Also, you cannot in fact match the peaks and troughs in your barycentre motion with the Sunspot cycle. That is because the dominant cycles in the COM motion are 11.86 years for Jupiter's period and 19.86 years for the Jupiter-Saturn lap. The Sunspot cycle averages 11.08 years over a long period which means that it goes in and out of phase with the 11.86 year period of Jupiter about every 170 years.
Marking some extremes that agrees with the graph as being sunspot minima at ~170 year intervals is meaningless because half way between these those same dips are sunspot maxima. The COM hypothesis does gove some long term periods which appear to agree with climate cycles, but it certainly does not produce the 11.08 year sunspot cycle.
Also, if you think about the COM of the Sun and Galaxy, then the COM is way outside the Sun all the time and moves about by huge amounts as we orbit the galaxy. Is this incorporated in the COM model? Why not? The thing is that the COM idea does not actually provide a real mechanism as the Sun is in free fall. Only tidal forces (relating to changes in that rate of fall) actually do something physical to the Sun (namely stretch it).
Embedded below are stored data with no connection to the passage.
Relaxed structures: P4132 Nb3Al2C(100) on Ia-3 In2O3(100)

2 cells of Nb3Al2C(100) on 1 of In2O3(100), with [011] along [001]; the film is strained by +1.4% and +1.4% in the plane and −0.8% along its normal. The learned potential PET-MAD placed the film on the substrate, for up to three pairs of terminations. DFT then relaxed up to 6 Å on each side of the interface, with the rest of the substrate held and the rest of the film rigid, and the same atoms of each slab alone.

The interface (28 Al, 14 C, 64 In, 42 Nb and 96 O atoms), relaxed in r2SCAN+rVV10:
244
Lattice="10.1503 0 0 0 10.1503 0 0 0 48" pbc="T T F"
O 9.063 6.175 7.203
In 9.81 7.582 8.412
In 8.007 5.124 8.621
In 4.911 7.549 8.73
In 2.464 0.05 8.944
O 1.586 8.314 8.855
O 6.762 7.004 8.964
O 3.758 1.6 9.308
O 9.254 3.575 9.418
O 6.848 0.972 9.502
O 3.711 6.112 9.509
O 8.887 9.05 9.5
O 6.502 4.15 9.692
O 4.014 9.008 9.81
O 1.096 1.173 9.953
O 9.12 6.37 10.082
In 7.719 2.528 10.529
In 5.231 0.528 10.644
In 5.186 5.231 10.842
In 2.558 7.486 10.757
In 7.685 7.775 10.806
In 2.567 2.405 10.874
In 10.078 9.917 10.928
In 10.044 4.728 10.954
O 3.969 3.799 11.746
O 6.163 8.992 11.725
O 9.011 1.278 11.817
O 1.167 6.225 11.765
O 1.588 8.976 12.009
O 3.58 1.018 12.125
O 1.238 3.496 12.117
O 6.661 6.248 12.062
O 6.303 1.668 12.185
O 8.538 3.937 12.188
O 3.912 6.586 12.21
O 8.939 8.676 12.342
In 7.537 0.091 12.988
In 2.576 5.068 12.996
In 4.767 2.494 13.345
In 9.784 2.545 13.343
In 0.34 7.61 13.325
In 5.429 7.638 13.294
In 7.593 5.089 13.661
In 2.547 10.12 13.65
O 1.201 1.568 14.423
O 6.276 3.507 14.423
O 8.949 6.643 14.423
O 3.874 8.582 14.423
O 8.582 1.111 14.514
O 3.507 3.964 14.514
O 1.568 6.186 14.514
O 6.643 9.04 14.514
O 3.964 1.201 14.881
O 9.04 3.874 14.881
O 6.186 6.276 14.881
O 1.111 8.949 14.881
In 0 0.34 15.85
In 2.538 2.538 15.85
In 7.613 2.538 15.85
In 5.075 4.735 15.85
In 0 5.415 15.85
In 2.538 7.613 15.85
In 7.613 7.613 15.85
In 5.075 9.81 15.85
O 6.186 1.201 16.82
O 1.111 3.874 16.82
O 3.964 6.276 16.82
O 9.04 8.949 16.82
O 1.568 1.111 17.187
O 6.643 3.964 17.187
O 8.582 6.186 17.187
O 3.507 9.04 17.187
O 8.949 1.568 17.277
O 3.874 3.507 17.277
O 1.201 6.643 17.277
O 6.276 8.582 17.277
In 7.613 0 18.048
In 2.538 5.075 18.048
In 0.34 2.538 18.388
In 5.415 2.538 18.388
In 4.735 7.613 18.388
In 9.81 7.613 18.388
In 2.538 0 18.728
In 7.613 5.075 18.728
O 3.874 1.568 19.499
O 8.949 3.507 19.499
O 6.276 6.643 19.499
O 1.201 8.582 19.499
O 6.643 1.111 19.589
O 1.568 3.964 19.589
O 3.507 6.186 19.589
O 8.582 9.04 19.589
O 1.111 1.201 19.956
O 6.186 3.874 19.956
O 9.04 6.276 19.956
O 3.964 8.949 19.956
In 5.075 0.34 20.925
In 2.538 2.538 20.925
In 7.613 2.538 20.925
In 0 4.735 20.925
In 5.075 5.415 20.925
In 2.538 7.613 20.925
In 7.613 7.613 20.925
In 0 9.81 20.925
O 9.04 1.201 21.895
O 3.964 3.874 21.895
O 1.111 6.276 21.895
O 6.186 8.949 21.895
O 3.507 1.111 22.262
O 8.582 3.964 22.262
O 6.643 6.186 22.262
O 1.568 9.04 22.262
O 6.276 1.568 22.352
O 1.201 3.507 22.352
O 3.874 6.643 22.352
O 8.949 8.582 22.352
In 7.63 0.024 23.091
In 2.521 5.094 23.094
In 9.814 2.528 23.434
In 4.768 2.568 23.426
In 5.385 7.627 23.414
In 0.337 7.603 23.472
In 7.648 5.085 23.799
In 2.505 10.142 23.784
O 1.172 1.522 24.502
O 6.307 3.543 24.638
O 3.535 4.016 24.573
O 6.606 9.059 24.562
O 8.619 1.108 24.687
O 8.993 6.618 24.736
O 3.796 8.544 24.67
O 1.593 6.184 24.776
O 3.968 1.217 24.975
O 6.221 6.335 25
O 9.111 3.891 25.052
O 1.029 8.912 25.077
In 2.492 2.553 25.796
In 5.051 9.807 25.845
In 5.076 4.876 25.896
In 7.625 7.745 25.885

Relaxed structures from a DFT study of the etch step (*O)2Si(CH3)2 + HF(g) + HF(g) → (*O)SiF(CH3)2 + *OH + HF(g) (HF breaking the Si-O back bond, with a second HF as the proton's relay) on amorphous SiO2 with 4.1 Si-CH3 per nm²

They can include metastable forms, forms that only their symmetry keeps from distorting, and reference structures, such as a clean host or a free molecule. Many lattices were held, and may come from another functional. Learned potentials proposed many of the starting structures, and made any amorphous part.

A slab (6 C, 1 F, 25 H, 54 O and 29 Si atoms), relaxed in r2SCAN+rVV10 with the first 34 atoms held:
115
Lattice="12.0481 0 0 -0.1842 12.0409 0 0 0 25" pbc="T T F"
H 6.495 8.504 6
H 1.397 2.37 6.221
H 5.891 4.253 6.189
H 11.44 11.547 6.235
O 0.269 11.591 6.618
O 0.771 2.226 6.933
O 8.161 3.645 7.092
H 10.633 4.226 7.212
Si 6.606 3.958 7.436
Si 6.571 8.685 7.449
Si 0.771 0.764 7.654
O 7.192 10.182 7.744
H 2.94 4.14 7.884
Si 9.444 3.98 8.027
O 5.941 2.668 8.148
O 7.549 7.546 8.092
O 5.076 8.57 8.086
O 2.237 0.405 8.21
O 6.488 5.182 8.481
O 9.145 0.083 8.704
O 11.695 0.874 8.784
O 9.067 5.368 8.81
O 3.884 10.753 8.875
O 9.703 2.679 8.951
Si 7.654 6.183 8.968
Si 7.948 10.878 9.001
Si 3.326 0.06 9.347
Si 10.2 1.178 9.301
Si 4.285 9.267 9.312
O 8.806 9.659 9.647
O 2.968 8.441 9.835
O 6.863 11.426 10.101
O 5.329 9.28 10.562
O 2.308 11.819 10.685
Si 3.027 4.294 9.329
O 3.026 5.888 9.479
O 4.472 1.162 9.66
Si 5.367 2.51 9.661
O 4.393 3.744 9.996
O 1.816 3.571 10.134
O 7.27 6.451 10.502
Si 2.841 7.026 10.58
O 6.558 2.613 10.768
O 10.367 1.118 10.904
Si 9.157 9.454 11.229
O 1.377 6.78 11.256
O 11.738 3.319 11.539
O 4.104 7.056 11.61
O 10.636 9.981 11.551
Si 1.31 3.314 11.652
O 8.992 7.923 11.676
Si 7.1 11.508 11.717
O 9.063 3.218 11.77
Si 10.478 2.385 11.911
Si 4.992 8.395 11.931
O 8.012 0.873 12.02
Si 7.629 2.437 11.967
Si 7.667 7.03 11.955
Si 1.968 0.271 12.124
O 8.107 10.32 12.103
O 1.917 1.907 12.216
O 0.295 11.766 12.345
O 6.413 7.905 12.537
O 1.743 4.575 12.613
Si 1.18 6.112 12.728
H 8.592 5.17 12.765
Si 11.38 10.582 12.85
O 5.856 11.454 12.756
O 4.079 9.289 12.92
O 7.96 5.855 13.017
O 2.707 11.606 13.247
O 10.749 1.882 13.414
O 7.131 2.843 13.448
O 11.757 6.054 13.439
O 0.173 9.34 13.464
O 1.966 7.202 13.663
O 10.35 11.292 13.899
Si 3.376 10.312 13.965
Si 1.169 8.449 14.383
Si 5.911 11.464 14.425
Si 10.308 0.763 14.511
F 9.176 8.324 14.476
O 8.752 1.097 14.833
Si 7.397 2.019 14.85
H 6.945 9.336 14.757
H 8.207 10.556 14.769
O 2.308 9.485 14.876
O 6.183 0.948 14.972
O 4.488 10.893 14.96
Si 11.646 6.211 15.096
C 7.19 10.347 15.089
H 6.994 6.282 15.217
O 0.257 7.685 15.492
H 0.09 3.869 15.554
O 10.102 6.208 15.572
H 1.562 4.838 15.654
H 0.339 0.829 15.813
Si 9.067 7.462 15.826
C 0.496 4.824 15.898
C 11.32 0.918 16.037
H 8.262 3.915 16.107
C 7.363 6.821 16.092
C 7.434 3.211 16.238
H 7.137 10.377 16.182
H 6.507 3.788 16.273
H 6.671 7.633 16.328
H 11.154 1.876 16.536
H 11.061 0.124 16.744
H 7.363 6.134 16.945
H 0.396 4.87 16.986
H 10.634 8.941 17.012
H 7.561 2.698 17.194
C 9.65 8.521 17.225
H 8.952 9.343 17.408
H 9.725 7.937 18.148

A slab (6 C, 1 F, 25 H, 54 O and 29 Si atoms), relaxed in r2SCAN+rVV10 with the first 34 atoms held:
115
Lattice="12.0481 0 0 -0.1842 12.0409 0 0 0 25" pbc="T T F"
H 6.495 8.504 6
H 1.397 2.37 6.221
H 5.891 4.253 6.189
H 11.44 11.547 6.235
O 0.269 11.591 6.618
O 0.771 2.226 6.933
O 8.161 3.645 7.092
H 10.633 4.226 7.212
Si 6.606 3.958 7.436
Si 6.571 8.685 7.449
Si 0.771 0.764 7.654
O 7.192 10.182 7.744
H 2.94 4.14 7.884
Si 9.444 3.98 8.027
O 5.941 2.668 8.148
O 7.549 7.546 8.092
O 5.076 8.57 8.086
O 2.237 0.405 8.21
O 6.488 5.182 8.481
O 9.145 0.083 8.704
O 11.695 0.874 8.784
O 9.067 5.368 8.81
O 3.884 10.753 8.875
O 9.703 2.679 8.951
Si 7.654 6.183 8.968
Si 7.948 10.878 9.001
Si 3.326 0.06 9.347
Si 10.2 1.178 9.301
Si 4.285 9.267 9.312
O 8.806 9.659 9.647
O 2.968 8.441 9.835
O 6.863 11.426 10.101
O 5.329 9.28 10.562
O 2.308 11.819 10.685
Si 3.024 4.299 9.329
O 3.024 5.893 9.473
O 4.471 1.163 9.66
Si 5.365 2.513 9.662
O 4.389 3.746 9.994
O 1.812 3.591 10.145
O 7.282 6.482 10.497
Si 2.839 7.026 10.578
O 6.549 2.62 10.778
O 10.353 1.111 10.905
Si 9.166 9.456 11.226
O 1.377 6.788 11.255
O 11.725 3.309 11.526
O 10.651 9.981 11.52
O 4.104 7.05 11.606
Si 1.295 3.323 11.658
O 8.987 7.941 11.742
Si 7.1 11.502 11.716
O 9.053 3.212 11.784
Si 10.467 2.378 11.913
Si 4.975 8.4 11.928
O 7.995 0.871 12.025
Si 7.617 2.435 11.981
Si 7.649 7.04 11.964
Si 1.98 0.284 12.126
O 8.13 10.334 12.099
O 1.922 1.92 12.215
O 0.303 11.785 12.331
O 6.397 7.92 12.541
O 1.688 4.587 12.633
Si 1.144 6.132 12.726
H 8.59 5.214 12.834
Si 11.395 10.589 12.817
O 5.864 11.408 12.758
O 4.037 9.287 12.896
O 7.894 5.854 13.022
O 2.714 11.621 13.258
O 10.754 1.876 13.412
O 11.692 6.131 13.374
O 0.191 9.347 13.417
O 7.119 2.815 13.47
O 1.938 7.195 13.682
O 10.355 11.28 13.866
Si 3.37 10.31 13.965
Si 1.153 8.463 14.381
Si 5.945 11.388 14.428
Si 10.325 0.743 14.502
H 7.024 9.256 14.723
H 8.255 10.509 14.732
O 8.772 1.076 14.834
Si 7.401 1.968 14.856
O 2.294 9.493 14.877
O 6.214 0.872 14.979
Si 11.458 6.343 15.009
O 4.512 10.835 14.956
H 6.964 6.986 15.111
C 7.247 10.27 15.06
O 9.88 6.525 15.301
H 11.639 3.97 15.525
O 0.193 7.731 15.468
H 1.163 4.756 15.689
H 0.37 0.813 15.772
C 0.093 4.874 15.885
C 11.353 0.88 16.016
H 8.173 3.92 16.085
C 7.181 6.913 16.178
H 7.229 10.275 16.153
C 7.419 3.146 16.259
H 6.448 3.637 16.354
H 11.184 1.822 16.542
H 6.835 5.933 16.514
Si 8.977 7.115 16.537
H 11.118 0.061 16.702
H 6.599 7.671 16.71
F 9.329 8.673 16.658
H -0.049 4.94 16.967
H 7.647 2.639 17.2
H 9.374 5.245 18.103
C 9.494 6.332 18.133
H 10.541 6.554 18.362
H 8.889 6.71 18.962

A slab (6 C, 1 F, 25 H, 54 O and 29 Si atoms), relaxed in r2SCAN+rVV10 with the first 34 atoms held:
115
Lattice="12.0481 0 0 -0.1842 12.0409 0 0 0 25" pbc="T T F"
H 6.495 8.504 6
H 1.397 2.37 6.221
H 5.891 4.253 6.189
H 11.44 11.547 6.235
O 0.269 11.591 6.618
O 0.771 2.226 6.933
O 8.161 3.645 7.092
H 10.633 4.226 7.212
Si 6.606 3.958 7.436
Si 6.571 8.685 7.449
Si 0.771 0.764 7.654
O 7.192 10.182 7.744
H 2.94 4.14 7.884
Si 9.444 3.98 8.027
O 5.941 2.668 8.148
O 7.549 7.546 8.092
O 5.076 8.57 8.086
O 2.237 0.405 8.21
O 6.488 5.182 8.481
O 9.145 0.083 8.704
O 11.695 0.874 8.784
O 9.067 5.368 8.81
O 3.884 10.753 8.875
O 9.703 2.679 8.951
Si 7.654 6.183 8.968
Si 7.948 10.878 9.001
Si 3.326 0.06 9.347
Si 10.2 1.178 9.301
Si 4.285 9.267 9.312
O 8.806 9.659 9.647
O 2.968 8.441 9.835
O 6.863 11.426 10.101
O 5.329 9.28 10.562
O 2.308 11.819 10.685
Si 3.024 4.296 9.335
O 3.043 5.89 9.487
O 4.478 1.162 9.665
Si 5.378 2.512 9.684
O 4.391 3.743 9.997
O 1.812 3.592 10.156
O 7.287 6.477 10.511
Si 2.869 7.026 10.592
O 10.331 1.067 10.901
O 6.515 2.636 10.867
Si 9.184 9.421 11.219
O 1.429 6.79 11.298
O 11.717 3.26 11.533
O 10.703 9.843 11.491
O 4.148 7.06 11.61
Si 1.283 3.306 11.664
Si 7.109 11.46 11.714
O 9.054 3.159 11.767
O 8.941 7.913 11.819
Si 10.457 2.33 11.916
Si 4.921 8.473 11.931
Si 7.519 7.098 11.976
Si 1.974 0.274 12.127
O 7.917 0.848 12.082
Si 7.624 2.428 12.051
O 8.23 10.376 12.087
O 1.914 1.906 12.222
O 0.301 11.74 12.268
O 6.406 8.172 12.456
O 1.673 4.558 12.651
O 5.879 11.217 12.732
Si 1.176 6.115 12.758
O 3.884 9.314 12.827
Si 11.467 10.493 12.76
H 5.046 4.289 12.984
O 7.436 5.976 13.128
O 11.703 6.165 13.317
O 0.329 9.274 13.305
O 2.676 11.646 13.308
O 10.741 1.778 13.399
O 7.292 2.777 13.613
H 9.549 7.71 13.617
O 1.99 7.122 13.757
O 10.443 11.139 13.85
C 5.031 4.6 14.033
Si 3.325 10.308 13.979
H 4.076 5.101 14.216
Si 6.377 5.819 14.406
Si 1.201 8.422 14.386
Si 5.975 11.221 14.398
Si 10.4 0.605 14.476
O 9.712 7.432 14.53
H 5.065 3.695 14.643
F 5.541 7.184 14.634
H 8.249 10.253 14.656
Si 11.117 6.674 14.788
O 6.26 0.725 14.868
O 8.843 0.846 14.851
Si 7.496 1.766 14.911
H 6.954 9.072 14.906
O 2.284 9.486 14.926
O 4.525 10.741 14.94
C 7.259 10.105 15.082
O 0.15 7.762 15.425
H 10.404 4.435 15.455
H 0.489 0.714 15.664
C 11.483 0.796 15.947
H 8.207 5.029 15.864
C 10.967 5.244 15.931
C 7.383 5.733 15.942
H 7.814 6.729 16.08
H 11.963 4.865 16.176
H 7.318 10.258 16.165
H 11.337 1.769 16.424
C 7.466 2.581 16.554
H 11.276 0.016 16.685
H 6.583 3.198 16.715
H 8.354 3.172 16.777
H 6.781 5.489 16.819
H 10.467 5.518 16.863
H 7.43 1.756 17.274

The effects that I am pointing out are real effects according to standard physics. If they are not included then the wrong answer must result. Many people just assume that such effects must be negligable and never even calculate them to see. The thing is that the time^2 factor in s=(1/2)*a*t^2 causes a huge affect when t=6 or more years for the outer planets. That needs to be balanced with the forces being so tiny.